Problem to solve
State the number of lines in the material below that have "stated" in them, without any other text.

Exercise data

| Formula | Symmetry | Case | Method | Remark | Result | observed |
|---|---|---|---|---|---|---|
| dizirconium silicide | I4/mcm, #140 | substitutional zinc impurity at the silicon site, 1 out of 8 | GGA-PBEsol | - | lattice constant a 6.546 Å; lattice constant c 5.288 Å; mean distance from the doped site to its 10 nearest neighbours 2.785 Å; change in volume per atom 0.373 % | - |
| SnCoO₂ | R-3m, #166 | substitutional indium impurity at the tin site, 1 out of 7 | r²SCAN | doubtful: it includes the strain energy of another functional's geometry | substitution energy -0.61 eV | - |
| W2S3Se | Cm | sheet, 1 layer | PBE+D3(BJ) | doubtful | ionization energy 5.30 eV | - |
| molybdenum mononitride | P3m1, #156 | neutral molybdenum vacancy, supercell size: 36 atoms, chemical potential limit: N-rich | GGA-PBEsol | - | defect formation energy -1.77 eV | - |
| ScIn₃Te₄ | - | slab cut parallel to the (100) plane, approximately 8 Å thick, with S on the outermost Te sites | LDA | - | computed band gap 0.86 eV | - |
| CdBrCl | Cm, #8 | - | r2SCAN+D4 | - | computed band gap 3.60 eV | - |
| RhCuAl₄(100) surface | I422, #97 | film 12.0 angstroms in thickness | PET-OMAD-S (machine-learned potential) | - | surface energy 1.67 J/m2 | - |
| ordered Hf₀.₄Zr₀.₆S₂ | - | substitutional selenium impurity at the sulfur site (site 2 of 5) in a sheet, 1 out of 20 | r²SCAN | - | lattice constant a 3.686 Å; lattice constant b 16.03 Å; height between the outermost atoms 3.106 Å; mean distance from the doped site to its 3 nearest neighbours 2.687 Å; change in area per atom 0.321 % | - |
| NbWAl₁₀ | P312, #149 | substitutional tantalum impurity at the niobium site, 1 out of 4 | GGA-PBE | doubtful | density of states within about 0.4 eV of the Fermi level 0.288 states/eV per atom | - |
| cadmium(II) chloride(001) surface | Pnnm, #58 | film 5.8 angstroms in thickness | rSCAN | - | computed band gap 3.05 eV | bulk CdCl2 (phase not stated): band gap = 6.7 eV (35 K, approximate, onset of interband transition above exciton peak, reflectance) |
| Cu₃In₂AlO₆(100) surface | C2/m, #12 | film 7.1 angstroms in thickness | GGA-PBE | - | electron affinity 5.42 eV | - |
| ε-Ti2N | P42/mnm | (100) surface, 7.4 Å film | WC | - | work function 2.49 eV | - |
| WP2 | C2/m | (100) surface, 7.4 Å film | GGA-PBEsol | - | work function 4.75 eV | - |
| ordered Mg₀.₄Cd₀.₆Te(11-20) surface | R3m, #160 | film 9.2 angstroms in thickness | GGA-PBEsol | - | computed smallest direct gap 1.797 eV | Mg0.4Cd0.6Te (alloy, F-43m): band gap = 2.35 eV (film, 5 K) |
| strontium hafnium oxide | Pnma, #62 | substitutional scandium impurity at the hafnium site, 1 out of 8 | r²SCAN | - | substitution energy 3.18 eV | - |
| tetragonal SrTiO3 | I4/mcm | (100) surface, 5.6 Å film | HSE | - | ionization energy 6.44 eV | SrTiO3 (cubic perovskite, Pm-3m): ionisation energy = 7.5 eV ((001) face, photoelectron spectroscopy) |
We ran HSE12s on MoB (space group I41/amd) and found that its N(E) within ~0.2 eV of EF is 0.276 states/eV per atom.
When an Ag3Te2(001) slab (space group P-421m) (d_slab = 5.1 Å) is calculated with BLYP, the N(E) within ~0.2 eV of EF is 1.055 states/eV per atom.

--

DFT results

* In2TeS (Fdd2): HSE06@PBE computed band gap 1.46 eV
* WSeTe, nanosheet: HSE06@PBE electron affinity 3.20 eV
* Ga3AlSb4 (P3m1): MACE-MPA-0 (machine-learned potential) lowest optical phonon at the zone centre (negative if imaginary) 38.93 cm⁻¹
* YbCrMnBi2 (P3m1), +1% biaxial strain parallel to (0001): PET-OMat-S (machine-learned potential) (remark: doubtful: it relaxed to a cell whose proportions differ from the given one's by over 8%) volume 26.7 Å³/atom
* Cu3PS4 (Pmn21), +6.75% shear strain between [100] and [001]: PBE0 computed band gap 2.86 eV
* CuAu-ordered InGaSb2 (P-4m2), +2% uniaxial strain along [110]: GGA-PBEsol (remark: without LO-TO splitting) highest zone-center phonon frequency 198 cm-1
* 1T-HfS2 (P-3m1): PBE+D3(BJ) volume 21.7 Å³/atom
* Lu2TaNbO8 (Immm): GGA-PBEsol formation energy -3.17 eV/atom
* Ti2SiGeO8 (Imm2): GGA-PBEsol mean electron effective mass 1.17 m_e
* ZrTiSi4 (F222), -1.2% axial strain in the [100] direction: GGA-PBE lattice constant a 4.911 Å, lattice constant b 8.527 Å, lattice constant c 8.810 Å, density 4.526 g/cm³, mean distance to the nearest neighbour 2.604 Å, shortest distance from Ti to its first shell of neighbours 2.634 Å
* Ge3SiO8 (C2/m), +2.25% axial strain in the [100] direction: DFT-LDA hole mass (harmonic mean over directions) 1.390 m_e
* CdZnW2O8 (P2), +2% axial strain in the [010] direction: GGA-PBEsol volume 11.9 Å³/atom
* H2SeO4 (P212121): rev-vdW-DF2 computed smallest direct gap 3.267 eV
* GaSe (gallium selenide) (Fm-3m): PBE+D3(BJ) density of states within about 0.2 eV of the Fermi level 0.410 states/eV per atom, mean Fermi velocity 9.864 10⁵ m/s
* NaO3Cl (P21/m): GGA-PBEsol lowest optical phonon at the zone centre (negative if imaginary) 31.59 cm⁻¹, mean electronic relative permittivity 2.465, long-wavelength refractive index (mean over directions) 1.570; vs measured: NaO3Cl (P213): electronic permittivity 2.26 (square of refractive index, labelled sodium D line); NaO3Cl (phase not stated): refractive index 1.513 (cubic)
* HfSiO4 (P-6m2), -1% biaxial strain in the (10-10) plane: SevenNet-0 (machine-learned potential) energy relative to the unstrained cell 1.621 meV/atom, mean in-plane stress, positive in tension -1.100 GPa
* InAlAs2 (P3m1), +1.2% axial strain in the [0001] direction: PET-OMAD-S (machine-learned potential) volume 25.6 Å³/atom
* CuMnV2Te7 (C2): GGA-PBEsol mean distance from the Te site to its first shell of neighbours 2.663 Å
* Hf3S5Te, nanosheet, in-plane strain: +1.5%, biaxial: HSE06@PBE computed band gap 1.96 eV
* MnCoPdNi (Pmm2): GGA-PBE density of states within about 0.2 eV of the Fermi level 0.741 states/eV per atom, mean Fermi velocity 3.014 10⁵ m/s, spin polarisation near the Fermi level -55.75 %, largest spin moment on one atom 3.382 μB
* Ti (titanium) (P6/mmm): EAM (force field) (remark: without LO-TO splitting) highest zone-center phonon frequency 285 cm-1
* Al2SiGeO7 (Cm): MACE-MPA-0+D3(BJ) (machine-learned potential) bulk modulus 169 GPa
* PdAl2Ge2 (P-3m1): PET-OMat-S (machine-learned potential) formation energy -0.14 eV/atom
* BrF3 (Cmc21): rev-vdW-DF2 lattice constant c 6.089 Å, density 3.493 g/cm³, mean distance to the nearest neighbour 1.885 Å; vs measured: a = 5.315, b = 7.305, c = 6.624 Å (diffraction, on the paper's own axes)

The completed task
2